Continuous function on closed unit ball

Question

Take a continuous mapping $f: \bar{B^{n}} \rightarrow \bar{B^{n}}$, where $\bar{B^{n}}$ is a closed unit ball in $\mathbb{R}^{n}$. Assume that $f(x) \neq x$ for every $x \in \bar{B^{n}}$. Define another function $r$ by following the directed line segment from $f(x)$ through $x$ to its intersection with $\partial B^{n}$, and let the intersection point be $r(x)$. Is it immediately evident that $r$ is a continuous function? Is so how does it follow? Thanks.

Answer 1

Since translations are continuous, we may assume that $B^n$ is the unit ball centred at the origin.
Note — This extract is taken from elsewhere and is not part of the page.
Simulation summary

We ran HSE06 hybrid DFT on near-interfacial nitrogen vacancy in the Al₂O₃/GaN(0001) system (6.2 Å into the GaN from interface 2 (N-face (0001̄) GaN against Al₂O₃), site bonded to 4 Ga) (remark: one site in one model; a metastable level; this method missed its lab check) and found that its vertical level above valence band of GaN (charge +3 to +2) is 1.39 eV, its relaxation energy after the vertical transition (charge +3 to +2) is 0.96 eV, its vertical level above valence band of GaN (charge +2 to +3) is -0.45 eV, its relaxation energy after the vertical transition (charge +2 to +3) is 0.88 eV and its mass-weighted displacement ΔQ between the charge states (+3/+2) is 4.0 amu^½ Å.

Then $$ r(x)=f(x)+\lambda_x\,(x-f(x)), $$ with $\lambda_x\geq0$ such that $$ \|f(x)+\lambda_x\,(x-f(x))\|=1. $$ This equality can be written as $\|f(x)+\lambda_x\,(x-f(x))\|^2=1$, and it expands to $$ \|x-f(x)\|^2\,\lambda_x^2+2\langle f(x),x-f(x)\rangle\,\lambda_x+\|f(x)\|^2-1=0. $$ This is quadratic in $\lambda_x$, and we want the non-negative solution, which is $$ \lambda_x=\frac{-\langle f(x),x-f(x)\rangle+\sqrt{\langle f(x),x-f(x)\rangle^2-\|x-f(x)\|^2(\|f(x)\|^2-1)}}{\|x-f(x)\|^2}. $$ The term inside the square root is always non-negative and bigger than $\langle f(x),x-f(x)\rangle^2$, so $\lambda_x\geq0$.

It is clear that $\lambda_x$ depends continuously on $x$, and so $r(x)$ is continuous.